A plastic glass, an online paper, and other material contradictions

Modern golf clubs: irons not made of iron, woods not made of wood.

Modern piano keys are not ivories.

More musical misnomers; many woodwinds are not made of wood, many brass instruments aren’t made of brass (or even any metal) and some reeds aren’t made of reed.

In fact, actual paper made from wood also is a misnomer, because it’s not made from papyrus.

That seems like the etymological fallacy to me. Paper does not mean papyrus.

A ‘pigskin’, AKA a ‘football’, as in “Can you hand me the pigskin”, is made of cowhide not pig skin.

Similarly, the football in soccer is often still called “das Leder” (the leather) by German sportscasters, though it’s been made from synthetics for a long time.

These are not easy.
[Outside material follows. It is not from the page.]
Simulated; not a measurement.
{"formula": "CaSn(BO3)2", "space_group": "R-3", "property": "doping limits", "method": {"name": "r²SCAN supercells of the charged native defects, at one k-point, corrected for their size, and set against HSE06's band edges", "program": "VASP 6.6.1, with our DFT code for the band edges and the permittivity, and pydefect 0.10.1 for the correction", "known_error": "Where two crystals' limits differed by 0.75 eV or more, the one with the lower value had reached the higher measured carrier density in 26 of 26 p-type pairs, mostly against three oxides, and 36 of 47 n-type ones, and in wide gaps the limits can be too hopeful by 0.7 eV or more."}, "notes": ["The limits are from vacancies of Ca, Sn, B and O; the vacancy of a whole BO₃ ion; interstitial Ca, Sn, B and O; the antisites O on Ca, O on B, O on Sn, Ca on O, B on O, Sn on O, Sn on Ca, Sn on B, Ca on Sn and B on Sn. Net charges are in brackets, with any spin. With its electrons paired, each is taken at its usual charges, or, if it has none, at growing charges of both signs, up to one that is too great for it, and beyond 4 only as far as its ions' full charges lead. Unpaired electrons are tried where one of those states has a level for them. A listed state needn't be the defect's stable one anywhere in the gap, and at a high charge may include carriers that the host traps beside it. No molecular ion was calculated as an interstitial. The supercell has 80 atoms, and its images lie 9.7 Å apart. There, at one mean-value k-point, away from Γ, VASP relaxed 116 defect structures with PBEsol, and then, with r²SCAN, each defect's best at each charge that it held. A relaxation stops, often at its first step in the second functional, once it is predicted to gain under 4 meV more in the first or 8 meV in the second, and that gain is counted. One that runs out of steps may have up to 50 meV left. The size correction (after Kumagai and Oba) uses a static permittivity of 7.6 to 9.0 by axis.", "A limit is the Fermi level at which the first of these native defects costs nothing, and says nothing of whether a dopant dissolves or is shallow.", "The remaining notes are on the crystal's structure and ground state.", "The gap in r²SCAN is typically 20 to 30% too narrow, by our tests."], "caution": "Some of these results are doubtful; see the notes after them.", "values": {"host_band_gap_eV": 5.88, "p_type_limit_above_valence_band_eV": 1.26, "n_type_limit_below_conduction_band_eV": 0.83, "growth_for_these_limits": "the best for each doping", "are_only_lower_bounds": true}, "structure": {"cell": {"a": 4.868, "c": 16.104}, "sites": [["Ca", "3a", 0, 0, 0], ["Sn", "3b", 0, 0, 0.5], ["B", "6c", 0, 0, 0.2396], ["O", "18f", 0.0292, 0.7331, 0.2419]], "relaxed_in": "r²SCAN", "starting_structure": "a measured one from the Crystallography Open Database"}, "ground_state": {"method": "r²SCAN", "program": "our DFT code", "energy_above_hull_meV_per_atom": 0, "magnetic_order": "none"}, "notes_on_the_results": {"notes": ["Aligned by the mean electrostatic potential, HSE06's valence-band top lies 0.85 eV below r²SCAN's, and its conduction-band bottom 0.27 eV above r²SCAN's, whose gap is 4.75 eV with the supercell's settings. These values leave out spin–orbit coupling, which hardly changes the ground state's gap. The chemical potentials are bounded by the crystal's competing phases, calculated in our DFT code with r²SCAN at 0 K, and by O₂ at 1000 K and 1 bar, with free energies from CODATA and the NIST-JANAF tables. Any lower form of its own formula is ignored.", "p-type limit: 1.26 eV, counted from the valence-band top into the gap. With the Fermi level there, Sn on Ca (2+) costs nothing. This is in the growth that favours p-type doping most, with chemical potentials, counted from the elements at 0 K, of −5.95 eV for Ca, −3.57 eV for Sn, −5.10 eV for B and −1.10 eV for O, in equilibrium with O₂ gas at 1000 K and 1 bar, solid CaB₂O₄ from the Materials Project and solid Ca₂B₂O₅ from the Materials Project.", "In that growth, with the Fermi level at the valence-band top, the formation energies, in the order in which the donors would pin it, are −2.51 eV for Sn on Ca (2+), −1.78 eV for the O vacancy (2+), −2.18 eV for the BO₃ vacancy (3+), −2.07 eV for Ca on O (4+), −1.17 eV for interstitial B (3+), −0.62 eV for Sn on O (4+), 0.10 eV for interstitial Sn (4+), 0.20 eV for Ca on O (3+, spin 1/2), 0.15 eV for Sn on B (+), 0.35 eV for interstitial Ca (2+), 1.51 eV for B on O (5+), 0.61 eV for the BO₃ vacancy (2+, spin 1/2), 0.57 eV for Sn on Ca (+, spin 1/2), 2.57 eV for B on O (4+, spin 1/2), 2.10 eV for interstitial Sn (3+, spin 1/2), 2.13 eV for Sn on O (3+, spin 1/2), 1.51 eV for interstitial B (2+, spin 1/2), 3.28 eV for B on O (3+), 1.45 eV for the O vacancy (+, spin 1/2), 3.55 eV for interstitial Sn (2+), 4.94 eV for Sn on O (2+), 5.05 eV for B on O (2+, spin 1/2), 5.07 eV for Ca on O (2+), 6.66 eV for O on Ca (2+), 3.93 eV for interstitial Ca (+, spin 1/2), 3.95 eV for O on B (+), 5.81 eV for interstitial Sn (+, spin 1/2), 7.20 eV for B on O (+), 7.34 eV for O on Ca (+, spin 3/2), 8.71 eV for Sn on O (+, spin 1/2), 8.80 eV for O on Sn (+, spin 3/2) and 8.90 eV for Ca on O (+, spin 1/2). For Sn on O (6+) there is only a rough estimate from PBEsol, by which it would pin the Fermi level later. Sn on Ca (2+) has 6 O at 2.15 Å, where Ca had 6 O at 2.37 Å.", "n-type limit: 0.83 eV, counted from the conduction-band bottom into the gap. With the Fermi level there, the Ca vacancy (2−) and Ca on Sn (2−) cost nothing. This is in the growth that favours n-type doping most, with chemical potentials, counted from the elements at 0 K, of −4.79 eV for Ca, 0.00 eV for Sn, −2.11 eV for B and −2.89 eV for O, in equilibrium with elemental Sn and solid CaB₂O₄ from the Materials Project.", "In that growth, with the Fermi level at the conduction-band bottom, the formation energies, in the order in which the acceptors would pin it, are −1.66 eV for the Ca vacancy (2−), −1.66 eV for Ca on Sn (2−), −0.62 eV for interstitial O (2−), −0.13 eV for the Sn vacancy (4−), 0.33 eV for the B vacancy (3−), 1.34 eV for O on Ca (3−, spin 1/2), 2.48 eV for the Sn vacancy (3−, spin 1/2), 3.36 eV for O on Ca (4−), 3.69 eV for O on Sn (4−), 2.33 eV for the B vacancy (2−, spin 1/2), 3.92 eV for O on B (3−), 5.37 eV for B on O (4−, spin 1/2), 1.56 eV for B on Sn (−), 4.87 eV for B on O (3−), 3.53 eV for O on Ca (2−), 6.18 eV for O on Sn (3−, spin 1/2), 2.20 eV for Ca on Sn (−, spin 1/2), 2.28 eV for Sn on B (−), 2.42 eV for interstitial O (−, spin 1/2), 5.26 eV for B on O (2−, spin 1/2), 5.74 eV for O on B (2−, spin 1/2), 6.78 eV for Sn on O (2−), 3.42 eV for the Ca vacancy (−, spin 1/2), 8.20 eV for O on Sn (2−), 8.54 eV for Ca on O (2−), 6.60 eV for B on O (−), 6.90 eV for O on Ca (−, spin 1/2), 6.95 eV for Sn on O (−, spin 1/2), 8.11 eV for O on B (−), 8.49 eV for Ca on O (−, spin 1/2) and 11.55 eV for O on Sn (−, spin 1/2). Where a defect costs more at a greater charge, by these energies it never takes that charge with the Fermi level in the gap. For a lower form of O on Ca (4−), O on B (5−), O on Sn (6−), Ca on O (4−) and Sn on O (4−) there is only a rough estimate from PBEsol, by which each would pin the Fermi level later. Around the Ca vacancy (2−), its 6 nearest O (at first 2.37 Å away) move about 0.05 Å outwards.", "HSE06 often falls short in a gap this wide. DD-RSH-CAM, a hybrid whose exact exchange follows the crystal's screening in r²SCAN, puts the band edges 8.0 eV apart, by our DFT code and without spin–orbit coupling. In oxides that is often 0.5 eV or more too wide. With its edges in place of HSE06's, the same defects would give a p-type limit of 2.74 eV and an n-type limit of 1.45 eV. That can't be trusted across so large a difference, but the limits from HSE06 are probably too hopeful.", "O on Ca (4+), O on Ca (3+), O on B (3+), O on B (2+) and O on Sn (2+) are left out, since each doesn't hold that charge here, and takes electrons from the valence band or from distant atoms. Whether a defect holds a charge was tested only in PBEsol or r²SCAN, so a state that is left out might be held with the Fermi level between r²SCAN's band edge and HSE06's. One of the runs for each of O on Sn (+, spin 3/2) and O on Sn (6−) gave no usable energy, so a cheaper form may have been missed. A hole or an electron in a wide orbital that is made of a band's own states is taken to move with that band's edge from r²SCAN to HSE06. The formation energies above include that change, which is 0.85 eV for O on Ca (+, spin 3/2) and 0.85 eV for the Ca vacancy (−, spin 1/2)."]}, "run_times": {"this_property": ["Our DFT code, r²SCAN single point (10 atoms, 98 k-points): 6 s on 4 vCPUs (AMD EPYC).", "Our DFT code, HSE06 single point (10 atoms, 4×4×4 k-mesh): 11 s on 16 vCPUs (AMD EPYC).", "Our DFT code, r²SCAN single point with band energies (10 atoms, 196 k-points, bands at 4 k-points): 8 s on 4 vCPUs (AMD EPYC).", "Our DFT code, r²SCAN DFPT Γ-point phonons, permittivity and Born charges with their ground state (10 atoms, 98 k-points, further k-points of its own for the field's response): 12 s on 16 vCPUs (AMD EPYC).", "pydefect, finite-size charge corrections, 181 runs: 2 to 4 s each on 4 vCPUs, summing to 8.1 min.", "Our DFT code, r²SCAN DFPT permittivity and Born charges with their ground state (10 atoms, 98 k-points, further k-points of its own for the field's response): 7 s on 16 vCPUs (AMD EPYC).", "Our DFT code, RPA@r²SCAN dielectric matrix at one q-point with its ground state (10 atoms, 4 k-points, 989 empty bands, 150 eV screening cutoff): 7 s on 16 vCPUs (AMD EPYC).", "Our DFT code, DD-RSH-CAM single point (10 atoms, 4×4×4 k-mesh): 12 s on 16 vCPUs (AMD EPYC).", "Its runs, timed or not, include those on the perfect crystal, and any on an element, but not those behind its hull of competing phases."]}}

I think these are the only ones we have come up with so far that fulfill OP’s strict criterion of “objects”…

A glass
Glasses (i.e. spectacles)
A tin
A (pencil) lead
A marshmallow
A piece of gum (does this mean a piece of crystal counts too?)
A wood or iron (club)
A marble
The ivories
A film (and possibly a tape?)
A pigskin

Powder is an uncountable noun (except in the “take a powder” sense)… I think an “object” is generally a countable noun, although arguably “a piece of gum” should work.
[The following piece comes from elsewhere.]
5.25, 3.51], "Ta87": [3.03, 9.02, 9.05], "Ta91": [6.4, 5.66, 9.97], "Ta94": [10.61, 9.72, 1.84], "Ta96": [10.4, 1.7, 4.45], "Ta98": [10.51, 4.43, 6.87], "Ta100": [9.4, 8.49, 5.37], "Ta102": [2.07, 5.8, 4.5], "Ta104": [2.57, 9.05, 1.5], "C105": [10.57, 10.02, 4.01]}}, {"charge": "−1", "unpaired_electrons": 1, "carriers": "on or beside the defect", "formation_energy_in_r2scan_ev": 9.71, "correction_included_in_hse06_ev": 0.04, "bonds_of_the_added_C": "Ta at 2.17, Ta at 2.19, Ta at 2.20, Ta at 2.65 Å", "atoms_with_most_spin": [{"atom": "C105", "spin": 0.71}], "unpaired_electrons_tried_in_either_method": [1], "starts": {"HSE06": 1, "r²SCAN": 17}, "largest_force_ev_per_angstrom": 0.014, "relaxed_positions_of_atoms_that_moved_over_0.15_angstrom": {"O8": [0.54, 0.9, 8.26], "O22": [9.68, -0.04, 6.88], "O30": [-0.08, 6.41, 7.67], "O36": [0.04, 6.75, 10.39], "O72": [10.73, 8.65, 6.91], "Ta89": [11.34, 10.53, 6.94], "C105": [10.6, 9.81, 4.49]}}, {"charge": "−2", "unpaired_electrons": 0, "lowest_of_the_charges_tried_at_fermi_levels": "above 3.23 eV", "formation_energy_in_r2scan_ev": 11.84, "correction_included_in_hse06_ev": 0.21, "bonds_of_the_added_C": "Ta at 2.06, Ta at 2.08, Ta at 2.12, Ta at 2.67 Å", "unpaired_electrons_tried_in_either_method": [0], "starts": {"HSE06": 1, "r²SCAN": 8}, "largest_force_ev_per_angstrom": 0.025, "relaxed_positions_of_atoms_that_moved_over_0.15_angstrom": {"O30": [-0.09, 6.41, 7.68], "O36": [0.06, 6.81, 10.41], "O52": [0.47, 8.2, 1.51], "O72": [10.75, 8.67, 6.89], "Ta89": [11.34, 10.56, 6.93], "Ta94": [10.29, 9.26, 2.49], "C105": [10.64, 9.81, 4.47]}}]}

(Discounting the fact that “baby powder” was not a serious suggestion anyway… )

And it’s not made of babies.

At least not since 1778, when Professor Tobias Talc invented the substitute baby, made from powder pressed into the shape of “a right beatific cherub, to be displayed by Lords and Ladies to whom the gifte of procreation hath been denied.”

[/needlessly pedantic]

Plastic silverware

Silverware is not a material.

I think I agree with this list – except I might be even stricter. Some things on this list are never made from the material they’re named for any more, and the meaning has changed. If I ordered a cocoa with marshmallows, and I was given a root vegetable, that’d be bizarre. Whereas a glass made of glass, a paper written on paper, a film filmed on film–these are all perfectly modern objects.

But yeah, it’s definitely cool to see the ones that work; thanks, y’all! And I know my last post was humorless. I figured that sort of rapid response might clarify what I was looking for.
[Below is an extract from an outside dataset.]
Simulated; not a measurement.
{"material": "amorphous Ge₃₀P₁₀Se₄₂Te₁₈", "nominal_atomic_percent": {"Ge": 30.0, "P": 10.0, "Se": 42.0, "Te": 18.0}, "how_its_cells_were_made": "A learned potential (a NEP) cooled 6 melts of about 100 atoms (starting temperature 1200 K) at 0.7 K/ps, under 0.3 GPa, and another, PET-MAD, annealed them. VASP, in r²SCAN+rVV10 without spin, then relaxed each glass's atoms and volume at 0 K. The melts were cooled under a load, which was chosen to bring six trial glasses near their measured densities. So fast a quench leaves more disorder than a real glass has, and the composition may really crystallise or unmix.", "cell": "Number 6 of 6. One cell's values scatter about the glass's.", "atoms_in_the_cell": {"Ge": 30, "P": 10, "Se": 42, "Te": 18}, "structure": {"method": "A learned potential's quench, last relaxed in r²SCAN+rVV10 by our DFT code.", "cubic_cell_side_angstrom": 14.297, "positions_angstrom": {"Ge": [[14.24, 12.55, 6.56], [10.36, 6.39, 10.58], [1.12, 2.86, 13.17], [4.78, 12.99, 8.58], [6.08, 9.75, 8.68], [11.59, 4.21, 3.59], [3.97, 6.54, 7.85], [13.84, 1.99, 2.06], [13.84, 9.86, 12.16], [9.96, 0.08, 12.86], [8.89, 8.47, 10.83], [4.73, 2.26, 13.62], [9.42, 10.78, 4.35], [9.32, 8.58, 7.25], [6.03, 12.8, 3.07], [8.81, 0.1, 4.77], [4.09, 4.23, 5.06], [13.76, 2.92, 9.75], [11.45, 7.74, 13.47], [5.42, 2.24, 8.99], [1.41, 0.85, 8.57], [3.19, 7.72, 2.39], [4.87, 1.04, 5.29], [10.54, 11.24, 12.32], [2.49, 10.15, 7.28], [10.16, 1.48, 1.82], [11.81, 7.27, 4.49], [1.9, 14.07, 0.45], [8.21, 2.96, 11.16], [6.21, 9.67, 1.43]], "P": [[12.44, 5.42, 1.71], [6.66, 5.97, 9.42], [4.99, 6.89, 0.98], [4.27, 7.7, 13.31], [12.92, 5.02, 6.9], [4.64, 4.8, 1.59], [10.66, 6.52, 1.15], [11.09, 5.36, 5.62], [2.45, 8.39, 0.07], [3.96, 0.79, 1.01]], "Se": [[6.46, 8.13, 10.64], [4.4, 5.31, 9.82], [0.51, 14.19, 2.42], [3.08, 2.44, 4.04], [3.12, 14.16, 9.86], [9.34, 9.3, 13.19], [9.27, 6.42, 8.23], [8.13, 12.36, 5.72], [5.59, 5.39, 3.59], [9.82, 1.68, 6.25], [7.74, 3.28, 8.87], [8.49, 1.01, 0.21], [10.0, 7.68, 3.0], [0.99, 6.72, 13.8], [6.28, 3.62, 0.59], [13.66, 3.93, 11.91], [5.73, 3.13, 6.37], [4.48, 9.73, 3.04], [13.67, 0.54, 9.76], [6.22, 6.6, 7.2], [9.42, 3.34, 3.1], [12.03, 10.38, 10.64], [11.86, 3.8, 8.54], [3.22, 3.74, 12.52], [10.52, 13.86, 3.17], [5.38, 9.72, 13.46], [0.78, 0.57, 12.82], [7.13, 7.44, 1.33], [12.05, 2.01, 0.49], [1.53, 3.24, 8.66], [1.15, 3.5, 1.16], [11.84, 12.66, 6.53], [2.53, 5.73, 6.16], [10.34, 1.85, 11.26], [5.32, 11.47, 10.28], [13.2, 2.61, 4.24], [3.26, 8.58, 8.92], [1.21, 0.25, 6.3], [0.65, 11.2, 8.42], [6.92, 0.9, 3.49], [6.52, 0.17, 8.06], [8.75, 12.66, 11.66]], "Te": [[8.3, 5.33, 12.21], [0.48, 7.51, 11.43], [11.89, 9.12, 6.39], [1.43, 8.93, 5.27], [13.02, 7.28, 8.14], [6.3, 1.21, 11.76], [13.96, 6.83, 3.13], [11.81, 12.77, 13.94], [8.96, 10.47, 9.02], [8.15, 11.4, 1.91], [10.55, 0.01, 7.99], [5.47, 13.23, 0.44], [1.51, 11.54, 11.88], [2.09, 11.47, 0.25], [4.22, 11.81, 6.34], [7.69, 8.94, 5.29], [0.45, 11.3, 4.27], [12.98, 9.7, 0.3]]}}, "density": {"method": "The volume that VASP's r²SCAN+rVV10 gave after the learned potential's quench.", "known_error": "It was about 4% under the measured density in 32 chalcogenide glasses and films.", "g_per_cm3": 4.6}, "thermal_conductivity": {"method": "Calculated by the harmonic theory of Allen and Feldman, in r²SCAN+rVV10 without spin, by our plane-wave PAW DFT code. That relaxed the cell's atoms again at its volume, to 0.003 eV/Å, and found its force constants by perturbation theory, at 300 eV and Γ. They were interpolated to 4×4×4 wavevectors, with the long-ranged forces of the Born charges. A mode's diffusivity sums its couplings to the others by the heat flux, and we gave that sum's delta function a Gaussian's standard deviation of 0.4 meV, which is four spacings of the lower half of the modes. The modes have Bose–Einstein statistics, and the structure is frozen at every temperature. Anharmonicity, the long free paths of sound waves, any electrons' heat and a film's interfaces are left out.", "known_error": "It usually reads low, and it failed its check on changes. For about 35 chalcogenide glasses and films at room temperature, it gave a median of about 0.75 of the measured value, and 0.6 to 1.15 for eight in ten. Most bulk selenides read about 0.7, as did Ge₂Sb₂Te₅, the best-measured film, while one laboratory's films and two Te-rich glasses mostly read high. It followed the changes among bulk Ge–Ga–Se glasses, but among like tellurides it did worse than assuming none. Other temperatures are unchecked, and many such glasses soften or crystallise below 600 K.", "at_300_k_w_per_m_k": 0.15, "along_x_y_and_z_at_300_k_w_per_m_k": [0.128, 0.184, 0.138], "by_temperature_w_per_m_k": {"100 K": 0.136, "150 K": 0.144, "200 K": 0.147, "250 K": 0.149, "300 K": 0.15, "400 K": 0.151, "500 K": 0.151, "600 K": 0.151}}, "dielectric_response": {"method": "Perturbation theory in r²SCAN+rVV10 by our DFT code, on one shifted k-point, with the ions' part from the harmonic modes at Γ. One soft mode can dominate that part in a cell.", "known_error": "These weren't checked against measurements, and defect levels in a quenched cell's gap can inflate them. In 99 chalcogenide cells the electronic constant was a median 6% above that of a method in VASP, and the static one 9%. In this cell, the program warned that the k-points may be too few for this response.", "electronic_dielectric_constant": 9.12, "static_dielectric_constant": 13.5, "mean_born_charges_e": {"Ge": 2.23, "P": 0.4, "Se": -1.48, "Te": -0.49}}, "run_times": ["r²SCAN+rVV10 relaxation, perturbation theory with a field and Allen–Feldman sums in our DFT code (100 atoms): 918 s on 16 vCPUs (AMD EPYC)."]}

The chamois that your neighbor is using to wipe down his mid-life-crisis '67 Mustang is probably not made from a chamois, a species of “goat-antelope native to mountains in Europe.”

Nor is a sponge likely made from a sponge.

“Bones”, as in dice or dominoes. Originally made of bone, now primarily plastic.

How about an iron (as in a clothes iron)?

In an episode of Frasier Daphne tells somebody that bread is known as ‘nature’s sponge’.

But there is still a fair chance that a sponge is the exoskeleton of a sponge.

Well, I think that the most important parts of an iron are still made from steel, aren’t they?

The paper in a “scientific paper,” as per the OP, morphed into a sense of an article or essay as early as the 1660s. It is far more of a concept than a physical object like powder.

I was of course being facetious with baby powder, which is not made of babies any more than gunpowder is made of guns. But if you want to parse connotations, I’m eager to play that game.

For a real suggestion, what about fur coat? They still are made but in increasingly small numbers.

LHoD seemingly prefers examples where the original version is still in use (glass glasses), but is no longer the exclusive (or necessarily dominant) type. So yeah, you can find sponge sponges, just probably not in the cleaning section at WalMart.